Copy out the entries below exactly as they stand, but only from the line containing "C12: 130.0 GPa" through the line containing "cubic LiAg7 (Fm-3m), cell".

[Records from a data collection]
-----

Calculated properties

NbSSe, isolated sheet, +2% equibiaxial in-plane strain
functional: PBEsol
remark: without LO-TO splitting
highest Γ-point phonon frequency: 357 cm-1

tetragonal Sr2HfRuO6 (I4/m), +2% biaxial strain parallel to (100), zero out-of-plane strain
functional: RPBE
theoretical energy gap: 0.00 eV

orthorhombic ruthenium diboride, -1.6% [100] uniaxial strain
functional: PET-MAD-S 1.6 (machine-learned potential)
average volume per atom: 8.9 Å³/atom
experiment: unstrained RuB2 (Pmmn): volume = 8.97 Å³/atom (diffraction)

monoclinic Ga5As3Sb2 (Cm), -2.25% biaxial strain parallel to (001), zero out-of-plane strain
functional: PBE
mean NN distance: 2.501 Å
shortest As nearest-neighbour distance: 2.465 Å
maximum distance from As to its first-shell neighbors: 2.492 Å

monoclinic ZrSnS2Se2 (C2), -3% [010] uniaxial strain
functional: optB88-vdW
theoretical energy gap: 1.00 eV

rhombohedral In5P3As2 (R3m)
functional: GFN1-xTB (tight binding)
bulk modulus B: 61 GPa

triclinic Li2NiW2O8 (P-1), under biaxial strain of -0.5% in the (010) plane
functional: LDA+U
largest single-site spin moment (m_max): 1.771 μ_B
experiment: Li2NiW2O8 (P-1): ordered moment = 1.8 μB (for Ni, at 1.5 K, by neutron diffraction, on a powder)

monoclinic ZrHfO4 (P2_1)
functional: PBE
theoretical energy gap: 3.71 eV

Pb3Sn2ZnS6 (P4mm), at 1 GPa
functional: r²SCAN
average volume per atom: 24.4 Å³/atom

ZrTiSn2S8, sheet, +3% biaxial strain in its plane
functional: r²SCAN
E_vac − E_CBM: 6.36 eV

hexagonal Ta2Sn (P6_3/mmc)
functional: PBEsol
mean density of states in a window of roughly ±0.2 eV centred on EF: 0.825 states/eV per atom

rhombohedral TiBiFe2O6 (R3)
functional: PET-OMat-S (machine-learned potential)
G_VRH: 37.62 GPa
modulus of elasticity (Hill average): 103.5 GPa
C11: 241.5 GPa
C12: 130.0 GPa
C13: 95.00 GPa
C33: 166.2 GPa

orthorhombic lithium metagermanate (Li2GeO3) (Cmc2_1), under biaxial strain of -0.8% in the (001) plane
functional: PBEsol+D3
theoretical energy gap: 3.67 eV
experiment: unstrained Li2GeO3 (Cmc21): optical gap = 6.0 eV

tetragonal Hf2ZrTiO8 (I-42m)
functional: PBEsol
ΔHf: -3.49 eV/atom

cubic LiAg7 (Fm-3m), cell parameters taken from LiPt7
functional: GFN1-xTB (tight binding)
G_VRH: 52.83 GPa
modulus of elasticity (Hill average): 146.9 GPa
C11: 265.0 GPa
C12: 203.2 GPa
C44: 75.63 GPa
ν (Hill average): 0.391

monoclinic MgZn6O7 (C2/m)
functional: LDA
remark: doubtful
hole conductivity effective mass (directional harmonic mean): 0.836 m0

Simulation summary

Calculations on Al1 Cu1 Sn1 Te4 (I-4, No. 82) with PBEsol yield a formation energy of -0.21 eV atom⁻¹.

-----

Answer to this problem:
C12: 130.0 GPa
C13: 95.00 GPa
C33: 166.2 GPa

orthorhombic lithium metagermanate (Li2GeO3) (Cmc2_1), under biaxial strain of -0.8% in the (001) plane
functional: PBEsol+D3
theoretical energy gap: 3.67 eV
experiment: unstrained Li2GeO3 (Cmc21): optical gap = 6.0 eV

tetragonal Hf2ZrTiO8 (I-42m)
functional: PBEsol
ΔHf: -3.49 eV/atom

cubic LiAg7 (Fm-3m), cell parameters taken from LiPt7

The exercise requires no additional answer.